Removal of phenol from aqueous solution using reduced graphene oxide as adsorbent: isotherm, kinetic, and thermodynamic studies.

This work focuses on the batch adsorption study of phenol from an aqueous solution. Here, reduced graphene oxide (RGO) is used as an adsorbent. To synthesize reduced graphene oxide from graphene oxide, hydrazine monohydrate is used as a reducing agent. The synthesized samples were characterized using SEM, EDX, XRD, FTIR, BET surface area analyzer, RAMAN spectra, and zeta potential. The effects of solution pH, adsorption time, temperature, adsorbent dosage, and initial phenol concentration on adsorption characteristics were systematically studied. The optimized adsorption parameters were 0.4 g/L of adsorbent dosage, pH of 8.0, adsorption time 75 min, and temperature of 30 °C. The adsorption isotherm data follows the Langmuir isotherm model, and the maximum adsorption capacity (q) was 602.41 mg/g.
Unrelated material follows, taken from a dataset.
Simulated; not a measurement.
{"formula": "MgCrV(PO4)2F2", "space_group": "P-1", "property": "a calculation that gave no result", "of": {"calculation": "a core-hole calculation", "settings": {"element": "O"}}, "method": {"name": "a core-hole calculation in r²SCAN, for the crystal as relaxed in r²SCAN+U (U = 1 eV on Cr and 1 eV on V)", "program": "VASP 6.6.1"}, "notes": ["The remaining notes are on the crystal's structure and ground state.", "In our tests on oxides, the gap in r²SCAN with a U missed measured ones by 0.5 eV on average, and was about as often too wide as too narrow.", "r²SCAN+U can choose the wrong magnetic order, or give one to a crystal that really has none."], "structure": {"cell": {"a": 5.087, "b": 5.384, "c": 7.277, "alpha": 110.87, "beta": 108.65, "gamma": 91.8}, "sites": [["Mg", "1a", 0, 0, 0], ["Cr", "1c", 0, 0.5, 0], ["V", "1f", 0.5, 0, 0.5], ["P", "2i", 0.3834, 0.6038, 0.7453], ["O", "2i", 0.1791, 0.6812, 0.8688], ["O", "2i", 0.3095, 0.3103, 0.0897], ["O", "2i", 0.3231, 0.3014, 0.6261], ["O", "2i", 0.3466, 0.769, 0.6112], ["F", "2i", 0.1443, 0.8538, 0.2311]], "relaxed_in": "r²SCAN+U (U = 1 eV on Cr and 1 eV on V)", "starting_structure": "a calculated one from the Materials Project"}, "ground_state": {"method": "r²SCAN+U", "program": "our DFT code", "energy_above_hull_meV_per_atom": 39, "magnetic_order": "antiferromagnetic"}, "notes_on_the_results": {"notes": ["The electrons did not reach self-consistency."]}, "run_times": {"this_calculation": ["VASP, r²SCAN ground state with its core levels (30 atoms, 120 k-points, spin-polarised): 26 min on 16 vCPUs (Intel Xeon).", "VASP, r²SCAN ΔSCF core-level binding energy from a ground state and a core-hole run, with its SCF unconverged (120 atoms, 8 k-points, spin-polarised): 5.8 h on 16 vCPUs (AMD EPYC).", "Together these used 100 vCPU-hours."]}}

The kinetic data of the adsorption follows the pseudo-second-order kinetic model. The Boyd model confirmed that film diffusion was the rate-limiting step in the adsorption process. The thermodynamic study of phenol adsorption using RGO confirms the endothermic nature of the process. The negative values of Gibb's free energy (ΔG) confirm that the process was spontaneous. The positive value of change in entropy (ΔS = 346.885 J/K) suggests that the randomness was increased at the solution/solid interface. The most important feature of this adsorbent was it could be easily and efficiently regenerated from phenol-loaded adsorbent with a negligible effect on removal efficiency. This study evidenced an effective use of RGO as an adsorbent for phenol removal.